Excerpted text –

>>>

We may issue the registered preferred stock, debt securities, warrants, purchase contracts, rights and units in the form of one or more fully registered global securities that will be deposited with a depositary or its nominee identified in the applicable prospectus supplement and registered in the name of that depositary or nominee. In those cases, one or more registered global securities will be issued in a denomination or aggregate denominations equal to the portion of the aggregate principal or face amount of the securities to be represented by registered global securities. Unless and until it is exchanged in whole for securities in definitive registered form, a registered global security may not be transferred except as a whole by and among the depositary for the registered global security, the nominees of the depositary or any successors of the depositary or those nominees.

 

If not described below, any specific terms of the depositary arrangement with respect to any securities to be represented by a registered global security will be described in the prospectus supplement relating to those securities. We anticipate that the following provisions will apply to all depositary arrangements.

<<<

According to the excerpt on registered global securities, where will any specific terms of the depositary arrangement be described if they are not described below?

Supplied material –
>>>

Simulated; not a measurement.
{"material": "amorphous SiO₂/largely crystalline HfO₂ with an oxide layer of 75% Zr and 25% Sn", "family": "dipole layers between amorphous silica and largely crystalline hafnia", "design": {"dopant": "Zr", "codopant": "Sn", "share": 25}, "added_cations_1e14_per_cm2": {"Sn": 1.81, "Zr": 5.44}, "method": "Learned potentials made this structure. NEP89 quenched the two films, and PET-MAD relaxed them, and then, with every mass set to 25 u, melted the middle of the stack at 5000 K, held it at 3200 K for 4.5 ps, cooled it to 1400 K in 9 ps and then to 100 K, and relaxed it. r²SCAN at 500 eV (PAW, Γ point, dipole correction) then relaxed it for up to 12 steps, towards 0.12 eV/Å. Atoms tagged 0 stayed where the potentials put them, and those tagged 2 moved as one body. The undoped stacks' and crystalline oxides' values were calculated beforehand in the DFT code, with the same PAW files. A threshold shift is the vacuum step of a blank, which is the same stack with a layer of HfO₂, less this stack's.", "check_against_measurements": "This method missed its check: for six elements, differences between mean shifts were 0.32 V off, where 0.25 was allowed and predicting no change gives 0.44. That supports a large change's direction, and not its size. The other quantities are unchecked. No measured shift was compared for Sn. No measured shift was compared for Zr.", "limits": "There is no silicon channel, gate metal or fixed charge, and the layer was put at the interface by hand. The potentials have no explicit long-range electrostatics. PET-MAD's energies favour large dipoles more than r²SCAN's do, so it probably exaggerates differences between layers. The slab's free faces can set its gap. The melt's height is fixed by an assumed volume for each oxide, which the added thickness mostly repeats.", "note": "This is one small glass. Its step scatters from glass to glass by 0.6 to 1.2 V, depending on the layer, so only the mean of many is a prediction. A state's shares are as the DFT code divides it among the atoms, and another division would give other shares.", "zero_of_the_shifts": "The blank only adds HfO₂ to HfO₂, which should shift nothing, yet its vacuum step lies 0.26 ± 0.05 V from that of the stack with no layer, for an unknown cause. So the zero of these shifts is unsure by about that much, and those from the blank were mostly more negative than the measured ones. This layer's mean shift is negative from the blank and positive from the stack with no layer, so the calculation doesn't show which way it moves a threshold.", "threshold_shift_of_all_cells_V": {"mean": -0.15, "standard_error": 0.069, "cells": 124, "mean_from_the_stack_with_no_layer": 0.107}, "r2SCAN": {"vacuum_step_hafnia_less_silica_eV": -0.72, "slab_gap_eV": 3.354, "highest_filled_state_shares": {"Si": 0.0, "O": 0.94, "Hf": 0.06, "Zr": 0.0, "Sn": 0.0}, "lowest_empty_state_shares": {"Si": 0.0, "O": 0.41, "Hf": 0.57, "Zr": 0.0, "Sn": 0.01}, "threshold_shift_V": -0.441, "largest_force_left_eV_per_angstrom": 0.104, "dopants": {"Sn": {"effective_coordination_number": 5.6, "oxygen_bond_angstrom": 2.053, "share_of_its_oxygens_on_Si": 0.09, "share_of_its_oxygens_on_Hf": 0.55}, "Zr": {"effective_coordination_number": 4.97, "oxygen_bond_angstrom": 2.062, "share_of_its_oxygens_on_Si": 0.26, "share_of_its_oxygens_on_Hf": 0.52}}, "Si_O_Si_bridges": 44, "oxygens_on_one_Si": 9, "O_O_bonds": 0}, "structure_from_the_learned_potentials": {"cell_angstrom": [10.5, 10.5, 30.0], "elements": "Si Si O O Si O Si O Si Si O O O O O O Si O O Si O O Si O O O O O Si O O O O Si O O Si Si O O Si O Si Si O O Si Si O O O O O O Si O O O O O O O Si O O Si O Si Si O O Si O O O O O O Hf O Hf O O O Hf O O O O O O O Hf O O Hf O O O Hf O Hf Hf Hf Hf O Hf O Hf Hf O Hf O O O O O Hf O O Hf Hf O O Hf Hf O O O O O O O O O Hf Hf O O O Hf O Hf Hf Zr Sn O O Zr O Sn O O O Zr O Zr O O O O O O Zr O Zr O O", "tags": "010100001110000111011110010011111110011000011100010101100011100111101110222111122111211111221222111121221221211221212112212121111211122211211112111111111111111111111111", "positions_angstrom": [[4.026, 0.804, 6.357], [8.888, 4.93, 13.647], [7.85, 9.579, 5.511], [9.012, 8.348, 12.264], [6.425, 9.243, 6.268], [7.815, 1.216, 8.724], [9.622, 6.257, 6.186], [5.628, 2.714, 9.004], [3.483, 7.789, 12.131], [0.034, 4.011, 11.484], [0.606, 7.746, 11.013], [0.784, 2.546, 5.666], [5.471, 4.987, 5.717], [0.204, 5.222, 5.485], [9.85, 6.064, 7.804], [0.931, 9.939, 12.174], [7.163, 2.508, 9.557], [1.98, 1.814, 9.679], [6.724, 6.075, 7.778], [7.023, 5.601, 9.322], [10.437, 4.577, 9.995], [5.555, 5.242, 9.941], [0.166, 8.486, 12.392], [9.876, 7.841, 5.839], [8.093, 5.905, 5.676], [4.892, 7.211, 12.652], [2.8, 4.302, 5.605], [1.184, 4.244, 7.678], [7.863, 8.282, 11.064], [7.208, 2.087, 11.164], [1.476, 6.594, 8.955], [3.678, 3.598, 10.458], [9.637, 2.682, 11.609], [4.701, 4.02, 9.3], [7.646, 6.806, 10.29], [3.598, 0.368, 7.89], [8.024, 10.09, 8.634], [1.76, 7.931, 9.861], [6.598, 8.957, 11.782], [4.524, 2.376, 6.201], [1.084, 0.961, 5.969], [5.212, 10.276, 5.884], [9.383, 9.387, 6.08], [9.095, 1.132, 15.154], [10.004, 5.154, 12.485], [1.537, 3.55, 11.775], [1.238, 4.073, 6.066], [2.177, 0.593, 8.679], [4.113, 4.438, 7.858], [3.949, 4.951, 17.945], [6.049, 7.687, 5.87], [3.192, 7.561, 10.579], [2.629, 0.649, 5.488], [8.374, 9.386, 10.012], [8.244, 2.405, 12.396], [6.734, 9.429, 7.87], [9.28, 9.691, 7.686], [1.032, 0.646, 7.557], [7.767, 4.077, 9.369], [2.086, 3.488, 16.032], [1.906, 9.511, 9.35], [10.432, 10.447, 5.387], [4.257, 4.004, 6.3], [8.034, 1.818, 16.222], [9.643, 4.595, 14.99], [2.557, 2.594, 10.985], [9.04, 10.024, 15.402], [0.467, 5.274, 8.698], [2.359, 0.062, 12.657], [8.577, 1.36, 13.582], [2.955, 1.397, 11.978], [6.55, 6.152, 6.183], [5.461, 9.795, 23.801], [7.927, 8.376, 22.458], [2.911, 9.919, 23.914], [9.078, 3.077, 20.023], [6.464, 7.992, 18.14], [0.149, 1.19, 21.861], [0.243, 4.042, 16.529], [10.434, 9.947, 23.957], [9.763, 1.372, 23.604], [1.342, 8.186, 18.301], [0.163, 8.245, 21.876], [7.799, 3.814, 13.12], [9.53, 4.71, 23.471], [2.208, 0.216, 14.219], [6.836, 4.579, 18.844], [2.42, 6.693, 16.178], [6.614, 1.538, 18.582], [6.662, 6.7, 20.293], [3.022, 6.576, 23.842], [7.951, 4.524, 22.287], [0.216, 1.481, 19.567], [0.526, 3.035, 23.75], [8.396, 6.402, 23.932], [6.682, 9.98, 22.231], [9.046, 0.727, 18.795], [0.199, 4.808, 21.852], [5.383, 4.963, 21.822], [2.579, 6.481, 18.276], [5.49, 1.32, 21.995], [2.58, 9.904, 18.479], [4.166, 8.258, 23.352], [1.856, 3.031, 22.225], [2.063, 1.307, 15.979], [2.678, 8.286, 21.938], [1.567, 9.982, 22.308], [10.23, 2.781, 17.922], [4.218, 1.072, 23.605], [7.587, 10.027, 18.399], [2.128, 9.786, 16.447], [9.588, 8.051, 23.509], [0.336, 6.462, 23.813], [4.401, 2.991, 20.02], [2.756, 4.824, 21.997], [6.54, 9.961, 20.128], [5.743, 1.762, 24.613], [5.084, 4.799, 19.757], [3.936, 8.255, 17.926], [8.613, 2.982, 24.313], [6.892, 6.35, 22.414], [4.972, 1.162, 19.704], [8.001, 0.892, 22.883], [9.02, 4.846, 17.784], [4.285, 4.959, 23.506], [7.933, 6.461, 18.518], [3.948, 1.989, 15.623], [1.084, 10.021, 20.129], [1.364, 6.444, 20.156], [3.442, 3.036, 23.675], [9.346, 6.35, 19.946], [5.398, 8.316, 21.783], [1.322, 3.079, 20.226], [5.514, 6.788, 23.788], [2.696, 1.168, 22.083], [1.649, 6.486, 22.244], [8.097, 2.969, 18.243], [1.528, 1.096, 18.052], [5.974, 4.315, 24.292], [8.851, 8.539, 18.907], [0.067, 8.081, 19.788], [1.068, 5.162, 17.996], [5.149, 8.15, 19.78], [6.803, 2.829, 23.373], [5.843, 6.054, 14.012], [5.846, 1.419, 16.081], [0.162, 8.138, 14.035], [5.944, 0.696, 14.178], [4.148, 4.119, 16.05], [4.103, 0.745, 17.965], [5.365, 8.248, 16.438], [6.313, 10.072, 16.745], [3.633, 9.493, 12.31], [2.323, 7.466, 13.16], [10.455, 4.614, 19.696], [3.927, 9.856, 20.079], [5.549, 9.511, 13.394], [0.074, 1.8, 15.405], [4.166, 8.782, 14.906], [6.647, 8.284, 14.634], [5.933, 3.338, 16.564], [8.535, 7.246, 16.593], [7.952, 6.236, 13.836], [8.691, 8.097, 14.925], [3.969, 6.553, 19.886], [2.146, 8.262, 15.104], [4.695, 4.536, 14.127], [5.395, 6.284, 15.926]]}, "structure_after_r2SCAN": {"cell_angstrom": [10.5, 10.5, 30.0], "elements": "Si Si O O Si O Si O Si Si O O O O O O Si O O Si O O Si O O O O O Si O O O O Si O O Si Si O O Si O Si Si O O Si Si O O O O O O Si O O O O O O O Si O O Si O Si Si O O Si O O O O O O Hf O Hf O O O Hf O O O O O O O Hf O O Hf O O O Hf O Hf Hf Hf Hf O Hf O Hf Hf O Hf O O O O O Hf O O Hf Hf O O Hf Hf O O O O O O O O O Hf Hf O O O Hf O Hf Hf Zr Sn O O Zr O Sn O O O Zr O Zr O O O O O O Zr O Zr O O", "tags": "010100001110000111011110010011111110011000011100010101100011100111101110222111122111211111221222111121221221211221212112212121111211122211211112111111111111111111111111", "positions_angstrom": [[4.026, 0.804, 6.357], [8.766, 4.831, 13.588], [7.85, 9.579, 5.511], [9.041, 8.195, 12.254], [6.425, 9.243, 6.268], [7.815, 1.216, 8.724], [9.622, 6.257, 6.186], [5.628, 2.714, 9.004], [3.269, 7.785, 12.073], [-0.026, 3.965, 11.453], [0.493, 7.806, 10.859], [0.784, 2.546, 5.666], [5.471, 4.987, 5.717], [0.204, 5.222, 5.485], [9.85, 6.064, 7.804], [0.847, 9.865, 12.298], [7.156, 2.491, 9.546], [1.977, 1.822, 9.666], [6.724, 6.075, 7.778], [7.029, 5.573, 9.308], [10.417, 4.54, 9.964], [5.559, 5.224, 9.939], [0.243, 8.299, 12.424], [9.876, 7.841, 5.839], [8.093, 5.905, 5.676], [4.573, 7.097, 12.689], [2.8, 4.302, 5.605], [1.184, 4.244, 7.678], [7.894, 8.198, 11.072], [7.182, 2.014, 11.13], [1.484, 6.581, 8.897], [3.675, 3.569, 10.473], [9.619, 2.609, 11.597], [4.692, 4.007, 9.306], [7.692, 6.749, 10.255], [3.598, 0.368, 7.89], [8.024, 10.09, 8.634], [1.692, 7.95, 9.776], [6.573, 8.708, 11.85], [4.524, 2.376, 6.201], [1.084, 0.961, 5.969], [5.212, 10.276, 5.884], [9.383, 9.387, 6.08], [8.946, 0.941, 15.117], [9.862, 5.105, 12.412], [1.497, 3.564, 11.753], [1.238, 4.073, 6.066], [2.177, 0.593, 8.679], [4.113, 4.438, 7.858], [3.649, 4.714, 17.859], [6.049, 7.687, 5.87], [3.12, 7.586, 10.508], [2.629, 0.649, 5.488], [8.275, 9.389, 10.043], [8.219, 2.279, 12.363], [6.734, 9.429, 7.87], [9.28, 9.691, 7.686], [1.032, 0.646, 7.557], [7.765, 4.049, 9.362], [1.899, 3.215, 16.074], [1.885, 9.53, 9.312], [10.432, 10.447, 5.387], [4.257, 4.004, 6.3], [7.843, 1.658, 16.124], [9.584, 4.512, 14.899], [2.526, 2.583, 10.996], [8.784, 9.849, 15.369], [0.467, 5.274, 8.698], [2.254, 0.053, 12.732], [8.53, 1.204, 13.524], [2.844, 1.364, 11.992], [6.55, 6.152, 6.183], [4.973, 9.487, 23.736], [7.439, 8.068, 22.393], [2.424, 9.61, 23.849], [8.614, 2.832, 19.98], [6.079, 7.715, 18.056], [-0.345, 0.877, 21.788], [-0.023, 3.665, 16.439], [9.947, 9.638, 23.892], [9.275, 1.064, 23.539], [0.903, 7.841, 18.204], [-0.333, 7.9, 21.805], [7.734, 3.658, 13.102], [9.042, 4.401, 23.406], [2.189, 0.263, 14.284], [6.451, 4.313, 18.81], [2.144, 6.387, 16.079], [6.098, 1.312, 18.321], [6.202, 6.412, 20.213], [2.535, 6.268, 23.777], [7.463, 4.216, 22.222], [-0.267, 1.178, 19.54], [0.039, 2.727, 23.686], [7.908, 6.093, 23.867], [6.195, 9.672, 22.166], [8.536, 0.565, 18.687], [-0.282, 4.502, 21.78], [4.907, 4.665, 21.756], [2.188, 6.169, 18.187], [5.003, 1.012, 21.93], [2.058, 9.568, 18.455], [3.678, 7.95, 23.288], [1.368, 2.723, 22.16], [2.029, 1.098, 16.136], [2.191, 7.977, 21.873], [1.08, 9.674, 22.243], [9.884, 2.598, 17.988], [3.73, 0.764, 23.54], [7.181, 9.747, 18.334], [1.717, 9.511, 16.386], [9.1, 7.743, 23.444], [-0.152, 6.153, 23.748], [4.024, 2.723, 19.924], [2.269, 4.515, 21.932], [6.079, 9.74, 20.026], [5.256, 1.454, 24.548], [4.691, 4.548, 19.692], [3.547, 7.996, 17.827], [8.126, 2.673, 24.248], [6.404, 6.042, 22.35], [4.502, 0.899, 19.526], [7.514, 0.583, 22.818], [8.595, 4.554, 17.598], [3.798, 4.651, 23.442], [7.536, 6.15, 18.401], [3.869, 1.843, 15.654], [0.604, 9.664, 20.09], [0.931, 6.119, 20.079], [2.954, 2.728, 23.611], [8.924, 6.024, 19.803], [4.9, 8.04, 21.699], [0.892, 2.748, 20.173], [5.027, 6.48, 23.724], [2.208, 0.859, 22.019], [1.162, 6.178, 22.179], [7.711, 2.741, 18.166], [0.983, 0.721, 18.047], [5.486, 4.006, 24.228], [8.418, 8.308, 18.932], [-0.369, 7.743, 19.72], [0.715, 4.849, 17.906], [4.724, 7.87, 19.692], [6.316, 2.521, 23.308], [5.632, 5.879, 13.932], [5.763, 1.296, 15.972], [-0.012, 7.975, 14.121], [5.844, 0.52, 14.105], [3.962, 3.958, 15.951], [3.425, 0.575, 17.852], [5.026, 8.024, 16.365], [5.926, 9.864, 16.682], [3.502, 9.45, 12.328], [1.913, 7.525, 12.919], [10.072, 4.288, 19.593], [3.484, 9.593, 19.946], [5.426, 9.325, 13.362], [-0.112, 1.62, 15.479], [3.88, 8.584, 14.835], [6.402, 8.065, 14.643], [5.809, 3.268, 16.377], [8.27, 7.076, 16.575], [7.767, 6.086, 13.785], [8.496, 7.911, 14.904], [3.528, 6.291, 19.814], [1.882, 8.027, 15.12], [4.478, 4.379, 13.992], [5.121, 6.059, 15.84]]}, "run_times": ["melt and quench of 2 cells with the learned potential PET-MAD, 64 runs (168 atoms): 4,384 to 7,392 s each on 4 vCPUs (AMD EPYC).", "r²SCAN relaxation, 128 runs (168 atoms): 112 to 1,447 s each on 16 vCPUs (AMD EPYC, Intel Xeon).", "HSE06 single point, 4 runs (168 atoms): 461 to 690 s each on 16 vCPUs (AMD EPYC, Intel Xeon)."]}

<<<

Completed exercise –
In the prospectus supplement relating to those securities.